Justice Minister and Attorney General David Lametti has shown his displeasure with his government’s legislation, arguing that Bill C-14 didn’t go far enough.
With this session of Parliament soon to end — when unfinished House of Commons business dies — and an upcoming federal election in October, there’s no guarantee Anderson’s bill will make it to a final vote.
Still, Anderson is pushing forward on C-418, which he sees as a “good addition” to the current law that will erase any doubt as to the MAiD legislation’s intention.
“Bill C-418, the point of the bill is to actually establish the penalty for coercion or intimidation and the threat to someone’s employment status,” said Anderson. “It establishes a consequence for conducting yourself that way.”

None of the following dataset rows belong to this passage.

DFT results

- InGaZnO4 (amorphous), O atom (bonded to 2 In and 1 Zn at 1.94 to 2.17 Å), defect-free, melt-quenched sample 1: HSE06 on r²SCAN geometries (remark: such values missed their lab check; a learned potential made the glass) oxygen-17 quadrupolar coupling C_Q 4.84 MHz
- amorphous mixed oxide of indium, gallium and zinc in the atomic proportions 2:1:1, O atom (bonded to 3 In and 1 Ga at 2.01 to 2.27 Å), defect-free, melt-quenched sample 4: r²SCAN (remark: such values missed their lab check; a learned potential made the glass; the sign means little, as η is near 1) oxygen-17 quadrupolar coupling C_Q -1.96 MHz, asymmetry η_Q of the quadrupole coupling tensor 0.92
- amorphous In-Ga-Zn oxide (In:Ga:Zn = 1:3:2), O atom (bonded to 2 Ga and 1 Zn; to 1 In, 2 Ga and 1 Zn without the defect; 2.85 Å from the defect) at interstitial H (charge -1; as a hydroxyl; nearest metals Ga at 2.4 Å, Zn at 2.5 Å, In at 3.1 Å, Ga at 3.4 Å and Zn at 3.7 Å): r²SCAN (remark: such values missed their lab check; a learned potential made the glass; it may ionize in a larger cell; metals trap two of the electrons, and in HSE06 such forms are almost never as stable as charge +1) oxygen-17 quadrupolar coupling C_Q 4.56 MHz, asymmetry η_Q of the quadrupole coupling tensor 0.69
- amorphous In-Ga-Zn oxide (In:Ga:Zn = 4:2:3), O atom (bonded to 4 In; 3.18 Å from the defect) at an O vacancy (charge 0; the missing O was bonded to 2 In, 1 Ga and 1 Zn; nearest metals In at 1.7 Å, Zn at 1.9 Å, In at 2.5 Å, Ga at 2.6 Å and Zn at 3.5 Å): r²SCAN (remark: such values missed their lab check; a learned potential made the glass; it may ionize in a larger cell) oxygen-17 quadrupolar coupling C_Q 1.43 MHz, asymmetry η_Q of the quadrupole coupling tensor 0.72
- Ga2O3 (amorphous), O atom (bonded to 4 Ga; 3.41 Å from the defect) at an O vacancy (charge +2; the missing O was bonded to 3 Ga; nearest metals Ga at 1.7 Å, Ga at 2.0 Å, Ga at 2.0 Å, Ga at 3.0 Å and Ga at 3.5 Å): r²SCAN (remark: such values missed their lab check; a learned potential made the glass; includes a lasting rearrangement of the glass) oxygen-17 quadrupolar coupling C_Q -1.76 MHz, asymmetry η_Q of the quadrupole coupling tensor 0.66
- In2O3 (amorphous), O atom (bonded to 4 In; 3.83 Å from the defect) at interstitial H (charge -1; as H on metal; nearest metals In at 1.8 Å, In at 2.0 Å, In at 2.2 Å, In at 3.0 Å and In at 3.4 Å): HSE06 on r²SCAN geometries (remark: such values missed their lab check; a learned potential made the glass; usually not the lowest form at this charge; includes a lasting rearrangement of the glass) oxygen-17 quadrupolar coupling C_Q -2.37 MHz
- amorphous mixed oxide of indium, gallium and zinc in the atomic proportions 2:1:3, O atom (bonded to 1 In, 1 Ga and 2 Zn at 1.84 to 2.38 Å), defect-free, melt-quenched sample 2: HSE06 on r²SCAN geometries (remark: such values missed their lab check; a learned potential made the glass) oxygen-17 quadrupolar coupling C_Q 2.20 MHz
- indium gallium oxide (amorphous, 2 In per 1 Ga), O atom (bonded to 4 In; to 3 In without the defect; 3.36 Å from the defect) at an O vacancy (charge +2; the missing O was bonded to 3 In and 1 Ga; nearest metals Ga at 2.1 Å, In at 2.2 Å, In at 2.6 Å, In at 2.6 Å and Ga at 3.3 Å): LAK on r²SCAN geometries (remark: such values missed their lab check; a learned potential made the glass) oxygen-17 quadrupolar coupling C_Q -1.58 MHz
- amorphous In-Ga-Zn oxide (In:Ga:Zn = 1:1:2), O atom (bonded to 2 In and 2 Zn; 2.73 Å from the defect) at an O vacancy holding two H (charge +2; as one H on metal and a hydroxyl; the missing O was bonded to 1 In, 1 Ga and 2 Zn; nearest metals In at 2.0 Å, Zn at 2.2 Å, Zn at 2.4 Å, Ga at 2.6 Å and Zn at 3.5 Å): r²SCAN (remark: such values missed their lab check; a learned potential made the glass; includes a lasting rearrangement of the glass) oxygen-17 quadrupolar coupling C_Q -1.76 MHz, asymmetry η_Q of the quadrupole coupling tensor 0.59
- indium zinc oxide (amorphous, 1 In per 3 Zn), O atom (bonded to 3 In and 2 Zn; 3.03 Å from the defect) at an O vacancy (charge 0; the missing O was bonded to 3 In and 1 Zn; nearest metals In at 2.0 Å, In at 2.0 Å, In at 2.7 Å, Zn at 2.7 Å and Zn at 2.9 Å): r²SCAN (remark: such values missed their lab check; a learned potential made the glass; it may ionize in a larger cell) oxygen-17 quadrupolar coupling C_Q 1.69 MHz, asymmetry η_Q of the quadrupole coupling tensor 0.70
- amorphous mixed oxide of indium, gallium and zinc in the atomic proportions 1:3:6, O atom (bonded to 1 In and 2 Ga; 3.78 Å from the defect) at interstitial H (charge +1; as a hydroxyl; nearest metals Zn at 2.4 Å, Zn at 2.5 Å, Zn at 2.5 Å, Zn at 2.6 Å and Ga at 2.8 Å): HSE06 on r²SCAN geometries (remark: such values missed their lab check; a learned potential made the glass) oxygen-17 quadrupolar coupling C_Q 5.61 MHz
- amorphous mixed oxide of indium, gallium and zinc in the atomic proportions 10:1:1, O atom (bonded to 4 In; to 3 In without the defect; 3.85 Å from the defect) at interstitial H (charge +1; as a hydroxyl; nearest metals In at 2.5 Å, In at 2.7 Å, Zn at 2.7 Å, In at 2.9 Å and In at 3.1 Å): r²SCAN (remark: such values missed their lab check; a learned potential made the glass) oxygen-17 quadrupolar coupling C_Q 4.53 MHz, asymmetry η_Q of the quadrupole coupling tensor 0.39
- amorphous mixed oxide of indium, gallium and zinc in the atomic proportions 1:1:4, O atom (bonded to 1 In and 3 Zn; 3.25 Å from the defect) at an O vacancy holding one H (charge +1; as H on metal; the missing O was bonded to 4 Zn; nearest metals Zn at 1.9 Å, Zn at 2.1 Å, Zn at 2.4 Å, Zn at 2.8 Å and Zn at 2.9 Å): HSE06 on r²SCAN geometries (remark: such values missed their lab check; a learned potential made the glass) oxygen-17 quadrupolar coupling C_Q -2.03 MHz
- amorphous mixed oxide of indium, gallium and zinc in the atomic proportions 2:2:1, O atom (bonded to 3 In and 1 Zn; 3.00 Å from the defect) at interstitial H (charge -1; as H on metal; nearest metals In at 1.9 Å, In at 2.0 Å, In at 2.8 Å, In at 3.1 Å and In at 3.4 Å): LAK on r²SCAN geometries (remark: such values missed their lab check; a learned potential made the glass; usually not the lowest form at this charge) oxygen-17 quadrupolar coupling C_Q -2.52 MHz
- amorphous mixed oxide of indium, gallium and zinc in the atomic proportions 5:1:3, O atom (bonded to 3 In at 2.04 to 2.12 Å), defect-free, melt-quenched sample 2: r²SCAN (remark: such values missed their lab check; a learned potential made the glass) oxygen-17 quadrupolar coupling C_Q 4.78 MHz, asymmetry η_Q of the quadrupole coupling tensor 0.26
- amorphous mixed oxide of indium, gallium and zinc in the atomic proportions 1:2:1, O atom (bonded to 2 Ga and 1 Zn at 1.80 to 2.02 Å), defect-free, melt-quenched sample 3: LAK on r²SCAN geometries (remark: such values missed their lab check; a learned potential made the glass) oxygen-17 quadrupolar coupling C_Q 4.64 MHz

Anderson’s bill would make it a punishable offence to compel, through “violence or threats of violence, coercion or any other form of intimidation,” a health-care professional to take part in assisted suicide.
It would also punish employers who refuse to employ or dismiss from employment a worker who refuses to take part in assisted suicide.
As it stands now, there are different interpretations of the law across Canada. The Coalition for HealthCARE and Conscience — which includes a number of Catholic entities including the Archdioceses of Toronto and Vancouver — notes there is limited protection under C-14 for freedom of conscience enshrined in the Charter of Rights and Freedoms.
Manitoba has allowed for opting out of the practice with its passing of Bill 34, but there is no such protection in provinces like Ontario, Saskatchewan and Nova Scotia, where at the very least regulators have insisted a physician must make an “effective referral” for assisted dying even if it would violate their conscience.
Lametti, in an e-mail to Canadian Catholic News, acknowledges it’s a “difficult and deeply personal issue,” but said the matter has been addressed in C-14 after extensive all-party debate. He added the government will consider any improvements moving forward.
Meanwhile, the Euthanasia Prevention Coalition has been seeking 20,000 signatures on a petition to be presented to Lametti in support of C-418. By May 21 it had garnered almost 18,000 signatures.